Gaps in the literature
Surprisingly, said Dijksman, there are significant gaps in the literature in relation to published information, in the dissemination of knowledge around the fundamentals of pellet manufacturing.
“The basis physical chemistry aspects are quite clear but what is less clear is which of those play the dominant role, for example, whether the starchy components of the pellet, which will always be there in some form, will undergo a glass transition or not during the conditioning process, whether the mechanical compression aspect of the pelleting process has any significant impact on where the water is going, etc.
“At the later stages, when you cool and dry the pellets, then all kinds of physical and chemical processes are playing a role, and here, especially, we believe that fibrous coproducts are problematic."

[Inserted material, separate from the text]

DFT results

Calculations on the reaction O-H* + AlEt3 → O-AlEt2* + C2H6 (AlEt3 = triethylaluminium) at a full inhibitor layer of (dimethylamino)trimethylsilane (bound by SiMe3(NMe2) + H* → SiC3H9* + C2H7N; 2.8 per nm²) on amorphous SiO2 with 4.1 OH per nm² (1.45 nm² cell, gas at 10 Pa) with transition-state theory on rev-vdW-DF2//r²SCAN+rVV10 (remark: not checked against measurements; one patch of a glass that a learned potential made; the slab has a lower form; with estimated vibrations) yield a log₁₀ of the net reaction rate per surface site (s⁻¹) at 150 °C, side reactions ignored of -17.7, a log₁₀ of the net reaction rate per surface site (s⁻¹) at 250 °C, side reactions ignored of -15.0 and a log₁₀ of the net reaction rate per surface site (s⁻¹) at 350 °C, side reactions ignored of -13.1.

A lack of knowledge about what happens during pellet storage is also a concern.
“There is very little fundamental insight into which physical or chemical processes are the most relevant ones, and, if you don’t know that, you also don’t know how to compensate when you want to add more fibrous co-products, for example.
“There is a lot of expertise in the field, of course, but it is based on experience, not published knowledge, and what we want to do is to establish a blueprint on the precise details of each stage of the pelleting process, all the factors that are relevant for product quality, but a blueprint that would also provide a basis for nutritionists to play around with certain ingredients and additives," added Dijksman.
A unique feature about this project is that the research findings are actively disseminated to feed professionals through workshops organized by the Feed Design Lab and e-learning modules developed by Aeres Training Centre International.
Guido Bosch, project co-coordinator, who is part of the animal nutrition group at WUR, said: “In this way we believe that we can provide feed manufacturers with new knowledge and tools that allow them to make their feeds more fit for the circular agriculture.”